Saturday, October 09, 2004
For external use only. Keep out of the reach of children.
You never realise how important something is till you are separated from it. Gradually, and rather painfully, I have become more aware of my linguistic inadequacies. I was never competent in my Mandarin and over the years made minimal efforts towards improving it. There was always schoolwork, english novels to read and music from the West to listen to. Chinese characters are elegant, rich in historical meaning and excellent calligraphy material but for many years they have remained like this to me - beautiful, and detached from me. Always setting a distance between the language and myself; respecting its depth and breadth but not eager to plumb those dimensions. I was always the babuschka looking with fascination at the multiple miniature versions of me, realising they all make up me but yet are not part of me, because I keep pushing them out of me. Mandarin becomes that, fragments of my identity waiting to be understood and accepted, not some appendage I can throw away and ignore at will.Here in Melbourne the value of knowing how to speak read write a mother tongue, or other languages for that matter, is made startingly clear.
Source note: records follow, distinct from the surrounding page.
Calculated properties

Compound; Symmetry; Case; measured; Functional; Energy of formation [eV per atom]
Ni3Be2; I4/mmm; -; -; r2SCAN; -0.36
BiSc3S6; No. 206; -; -; HSE06; -1.64
InTaO4; P4/m; -; -; r2SCAN; -2.48
Ti7Hg3C6; No. 164; -; -; r2SCAN; -0.78
LiIr4Al3; No. 139; -; -; r2SCAN+rVV10; -0.87
CaTa2O6; No. 26; -; -; r2SCAN; -3.27
NiAs-type MgPo; -; -; -; r2SCAN+rVV10; -0.72
Hf2VMoSi2; No. 115; -; -; r2SCAN; -0.74
Sr5Ru3H16; No. 160; -; -; r2SCAN; -0.62
Cu2S; P43212; -; Cu2S (α): formation enthalpy -79.5 kJ/mol (298.15 K); r2SCANh; -0.26
UHf3C4; No. 166; -; -; r2SCAN; -0.87
LiPtRhO4; Imma; -; -; r2SCAN; -1.14
Mn3Ga4; No. 12; -; -; r2SCAN; -0.15
TiP-type ZrAs; P63/mmc; -; -; r2SCAN; -1.33
HfNi8InGa6; No. 221; -; -; r2SCAN+rVV10; -0.34
1T-HfTe2; -; NM calculation; -; r2SCAN+rVV10; -0.98
Ni2PdGe3; No. 65; -; -; r2SCAN; -0.21
Al2(CN2)3; No. 167; -; -; r2SCAN; -0.53
Sc7Ta8N16; No. 164; -; -; r2SCAN; -1.76
LiIn7V7O28(ClO4); P1; -; -; r2SCANh; -2.04
Cs2Y2Ti3O10; No. 15; -; -; r2SCAN+U+rVV10; -3.30
ordered Na4MgIn2Sn0.5Ge0.5Te0.5Se2S5.5; No. 1; -; -; r2SCAN; -1.06
Sc2Nb2F13; No. 1; -; -; r2SCAN; -3.63
ZnCrO4; No. 82; -; -; r2SCAN; -1.71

Suddenly I realised that I have to go back, reexamine my relationship with Mandarin and renew my interest in it. Not only because it is an obligation or that others will respect me for it but more because I know I want to. Knowing that I have access to many other languages on top of English unlike many monolingual aussies has made me proud of where I come from. Wherever it is. The only problem for me now is procrastination. How long will I wait for the moment when I can confidently start picking up the pieces?